Syntheses, crystal structures, photoluminescent/magnetic properties of four new coordination polymers based on 2,3′,4,5′-biphenyltetracarboxylic acid

Abstract

Hydrothermal reactions of 2,3′,4,5′-biphenyltetracarboxylic acid (H₄bptc) with divalent copper, cobalt and nickel salts afford four novel coordination polymers, namely, {[Cu_2.5(μ₃-OH⁻)(bptc⁴⁻)(4,4′-bpy)(H₂O)]·1.5H₂O}_n (1), {[Cu₂(bptc⁴⁻)(H₂O)₄]·4H₂O}_n (2), {[Co_1.5(Hbptc³⁻)(1,4-bib)_0.5(H₂O)₅]·2H₂O}_n (3), and {[Ni₂(bptc⁴⁻)(1,4-bib)_1.5(H₂O)₅]·5H₂O}_n (4), in the presence of ancillary ligands (4,4′-bpy = 4,4′-bipyridine, 1,4-bib = 1,4-bis(1-imidazolyl)benzene). Their structures were determined by single-crystal X-ray diffraction analyses and further characterized by IR spectra, elemental analyses, powder X-ray diffraction (PXRD), and thermogravimetric (TG) analyses. Complex 1 exhibits a 3D framework with one-dimensional channels along the [111] direction, which can be defined as a (4,10)-connected deh1 net with the point Schläfli symbol of {3·4⁵}₂{3⁴·4¹²·5¹⁰·6¹⁴·7³·8²}. Compound 2 contains two interpenetrated 3D networks, each of which can be viewed as a (4,4)-connected mog moganite network with the point Schläfli symbol of {4·6⁴·8}₂{4²·6²·8²}. In Complex 3, both the Hbptc³⁻ and the 1,4-bib show μ₂ coordination mode, the former of which links two Co2 cations to form a 1D anionic chain and the latter of which links two Co1 cations to generate a 1D cationic chain.
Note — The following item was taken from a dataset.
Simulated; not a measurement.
{"formula": "SbAsTe3", "space_group": "C2/m", "property": "Seebeck coefficient against doping and temperature", "of": {"carriers": "holes"}, "method": {"name": "Boltzmann equation at a constant relaxation time, on HSE06's bands with spin–orbit coupling, as our own script fitted them to its levels and r²SCAN's", "program": "The DFT code and BoltzTraP2 26.3.1", "known_error": "In our tests on 16 doped crystals with gaps under 1 eV in r²SCAN, it missed 66 measured coefficients by 20 μV/K in the median, and nine in ten by under 70."}, "notes": ["BoltzTraP2 interpolated the bands from 724 k-points that symmetry leaves distinct, and misses further points near the edges by about 2 meV.", "Each mass is that of one parabolic band with as many holes and the same conductivity or Seebeck coefficient. Those are of the holes alone, and count the undoped crystal's own among them.", "The values without an axis are for grains of all orientations side by side. In so low a symmetry the axes are the conductivity's principal ones, which are found anew at each doping and temperature.", "While one sign of carrier conducts, the coefficient depends on how the relaxation time changes with energy, and not on its length. The second set of values has scattering in proportion to the density of states, which in doped crystals missed measurements by more, nearly always falling short, and sometimes had the wrong sign.", "Doping only moves the Fermi level in the static crystal's bands, which is crude at 10²¹ per cm³. Phonon drag and polarons are left out, and whether the crystal can be so doped or so heated isn't calculated.", "The remaining notes are on the crystal's structure and ground state.", "The ground state's two gaps alone don't show whether spin–orbit coupling has inverted the bands.", "Without spin–orbit coupling, a narrow gap in r²SCAN+rVV10 of a compound of Sb, Te, Hg or Tl can be too wide as well as too narrow.", "With spin–orbit coupling a gap in r²SCAN+rVV10 is usually too narrow, unless the bands are inverted, so it needn't be nearer the real one than the gap without."], "caution": "Some of these results are doubtful; see the notes after them.", "structure": {"cell": {"a": 14.746, "b": 4.151, "c": 10.344, "beta": 96.66}, "sites": [["Sb", "4i", 0.1984, 0, 0.1413], ["As", "4i", 0.3795, 0, 0.5556], ["Te", "4i", 0.0323, 0, 0.3021], ["Te", "4i", 0.2201, 0, 0.6518], ["Te", "4i", 0.381, 0, 0.0456]], "relaxed_in": "r²SCAN+rVV10", "starting_structure": "a calculated one, made by putting other elements into a structure from the Materials Project or the Crystallography Open Database and relaxing it with the learned potential PET-OMat"}, "values": {"net_doping_per_cm3": [1e+18, 1e+19, 1e+20, 1e+21], "seebeck_coefficient_microvolt_per_K": {"300 K": [361, 190, 79, 57], "600 K": [111, 305, 170, 92], "900 K": [-67, 75, 233, 122]}, "seebeck_coefficient_with_scattering_by_density_of_states_microvolt_per_K": {"300 K": [255, 85, -6, 11], "600 K": [185, 188, 41, 4], "900 K": [-4, 76, 93, 14]}, "seebeck_coefficient_by_axis_microvolt_per_K": {"best conducting": {"300 K": [365, 191, 68, 49], "600 K": [46, 300, 149, 89], "900 K": [-181, 5, 211, 120]}, "second": {"300 K": [355, 185, 80, 55], "600 K": [233, 305, 160, 80], "900 K": [-32, 112, 225, 115]}, "third": {"300 K": [369, 213, 132, 70], "600 K": [45, 322, 263, 111], "900 K": [114, 130, 295, 132]}}, "conductivity_over_relaxation_time_1e18_per_ohm_m_s": {"300 K": [0.18, 1.6, 9.1, 41], "600 K": [0.28, 0.97, 7.1, 38], "900 K": [1.5, 1.6, 5.6, 36]}, "conductivity_over_relaxation_time_by_axis_1e18_per_ohm_m_s": {"best conducting": {"300 K": [0.26, 2.3, 13, 44], "600 K": [0.36, 1.3, 9.4, 41], "900 K": [2.1, 1.8, 6.7, 39]}, "second": {"300 K": [0.24, 2.1, 12, 42], "600 K": [0.29, 1.2, 8.8, 39], "900 K": [1.6, 1.7, 6.6, 35]}, "third": {"300 K": [0.039, 0.34, 2.8, 38], "600 K": [0.19, 0.35, 3.1, 35], "900 K": [0.99, 1.1, 3.4, 33]}}, "undoped_seebeck_coefficient_microvolt_per_K": {"300 K": 109, "600 K": -43, "900 K": -83}, "undoped_seebeck_coefficient_with_scattering_by_density_of_states_microvolt_per_K": {"300 K": 432, "600 K": 105, "900 K": -15}, "undoped_seebeck_coefficient_by_axis_microvolt_per_K": {"best conducting": {"300 K": -220, "600 K": -231, "900 K": -194}, "second": {"300 K": 552, "600 K": 104, "900 K": -50}, "third": {"300 K": 234, "600 K": 165, "900 K": 104}}, "undoped_conductivity_over_relaxation_time_1e18_per_ohm_m_s": {"300 K": 0.0034, "600 K": 0.27, "900 K": 1.5}, "undoped_conductivity_over_relaxation_time_by_axis_1e18_per_ohm_m_s": {"best conducting": {"300 K": 0.0049, "600 K": 0.38, "900 K": 2.1}, "second": {"300 K": 0.003, "600 K": 0.25, "900 K": 1.6}, "third": {"300 K": 0.0021, "600 K": 0.17, "900 K": 0.97}}, "undoped_carriers_of_each_sign_per_cm3": {"300 K": 1.1e+16, "600 K": 1.3e+18, "900 K": 9.8e+18}, "fermi_level_below_the_valence_band_top_eV": {"300 K": [-0.04, 0.03, 0.14, 0.31], "600 K": [-0.13, -0.04, 0.09, 0.3], "900 K": [-0.16, -0.12, 0.03, 0.27]}, "conductivity_mass_in_electron_masses": {"300 K": [0.16, 0.18, 0.31, 0.69], "600 K": [0.29, 0.3, 0.4, 0.73], "900 K": [0.45, 0.46, 0.52, 0.79]}, "seebeck_mass_in_electron_masses": {"300 K": [0.36, 0.41, 0.59, 1.9], "600 K": [0.6, 0.62, 0.79, 1.6], "900 K": [0.9, 0.91, 1.0, 1.5]}, "highest_power_factor_over_relaxation_time_1e10_W_per_m_K2_s": {"300 K": 14, "600 K": 33, "900 K": 53}, "doping_at_that_power_factor_per_cm3": {"300 K": 9e+20, "600 K": 9e+20, "900 K": 9e+20}, "seebeck_coefficient_at_that_power_factor_microvolt_per_K": {"300 K": 62, "600 K": 97, "900 K": 127}, "with_a_coefficient_of_at_least_100_microvolt_per_K": {"highest_power_factor_over_relaxation_time_1e10_W_per_m_K2_s": {"300 K": 6.6, "600 K": 33}, "doping_at_that_power_factor_per_cm3": {"300 K": 3e+19, "600 K": 8e+20}, "seebeck_coefficient_at_that_power_factor_microvolt_per_K": {"300 K": 123, "600 K": 101}}, "gap_of_these_bands_eV": 0.35}, "ground_state": {"method": "r²SCAN+rVV10", "program": "dft", "energy_above_hull_meV_per_atom": 16, "magnetic_order": "none"}, "notes_on_the_results": {"notes": ["The bands are r²SCAN's, corrected by a fit to HSE06's own levels at 36 k-points. Near the edges the fit misses a point that is left out of it by about 8 meV, on average.", "The bands have a gap of 0.35 eV, against a gap of 0.17 eV in r²SCAN with spin–orbit coupling. HSE06 was made self-consistent on a thin k-mesh, which can widen a narrow gap by about 0.05 eV.", "Within 0.3 eV of their top, the valence bands have maxima at a point near k = (0.42, 0, −0.44) (2 valleys), at a point near k = (0.99, 0.18, 0) (2 valleys, 0.21 eV lower) and at a point near k = (0.01, 0.39, 0) (2 valleys, 0.25 eV lower). Here k is in the reciprocal axes of the conventional cell. Valleys with a barrier of under 15 meV between them count as one.", "The undoped crystal's own electrons and holes change the coefficient by 10 μV/K or more up to 10¹⁹ per cm³ at 600 K and up to 10²⁰ at 900 K, and the second set's often at heavier doping and lower temperature too. Those values, of which some even have their sign reversed, hang on the gap, and on giving electrons and holes the same relaxation time.", "The undoped values hang on the gap, and the coefficient above all on the assumption that electrons and holes have the same relaxation time. At 600 K the two sets disagree even in its sign, so the bands alone don't settle it. At 300 K they hold only for a perfect crystal, since a real one's defects can outnumber so few carriers.", "The highest power factor is sought among the dopings of 10¹⁷ to 10²¹ per cm³ that give the coefficient the carriers' own sign, and leave the Fermi level within 0.5 eV of the gap. At 300 and 600 K its coefficient is under 100 μV/K in size, so the carriers' own conduction of heat would leave a poor thermoelectric.", "The remaining notes are on the crystal's structure and ground state.", "Another structure of this formula, one from Alexandria in space group Pnma, lies 6 meV per atom below the crystal."]}, "run_times": {"this_property": ["r²SCAN single point, 2 runs (10 atoms): 13 s (36 k-points) and 13 s (120 k-points) on 4 vCPUs.", "r²SCAN single point with band energies, 5 runs (10 atoms, 96 k-points): from 8 s (bands at 15 k-points) to 57 s (bands at 57 k-points) on 4 vCPUs, summing to 2.2 min.", "r²SCAN+SOC single point with band energies, 14 runs (10 atoms, 60 k-points): from 11 s (bands at 6 k-points) to 76 s (bands at 90 k-points) on 16 vCPUs (AMD EPYC), summing to 7.3 min.", "Gaussian-process model of a hybrid's correction to the bands, 3 runs: 3 s each on 4 vCPUs (Intel Xeon), summing to 9 s.", "HSE06+SOC single point with band energies, 3 runs (10 atoms, 15 k-points, light settings): from 55 s (bands at 9 k-points) to 63 s (bands at 12 k-points) on 32 vCPUs (AMD EPYC), summing to 2.9 min.", "BoltzTraP2, band interpolation and Boltzmann transport (10 atoms, 10 bands, 724 irreducible k-points): 19 s on 4 vCPUs (Intel Xeon).", "BoltzTraP2, band interpolation and search for valleys (10 atoms, 10 bands, 724 irreducible k-points): 16 s on 4 vCPUs (Intel Xeon).", "Together these used 3.7 vCPU-hours."]}}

Interestingly, the 1D anionic chains are assembled through abundant strong hydrogen bonds to generate a 3D supermolecular structure with large one-dimensional channels occupied by the 1D cationic chains along the c axis. Complex 4 consists of two interpenetrated 3D networks, each of which can be simplified as a novel (3,4,4)-connected framework with the point Schläfli symbol of {4·6·8}{4·6³·8²}{6⁴·8·10}. In addition, the magnetic properties for 1, 2 and the photoluminescent properties for 3, 4 were investigated. The magnetic results show that there exist antiferromagnetic interactions between Cu(II) ions in 1 and 2.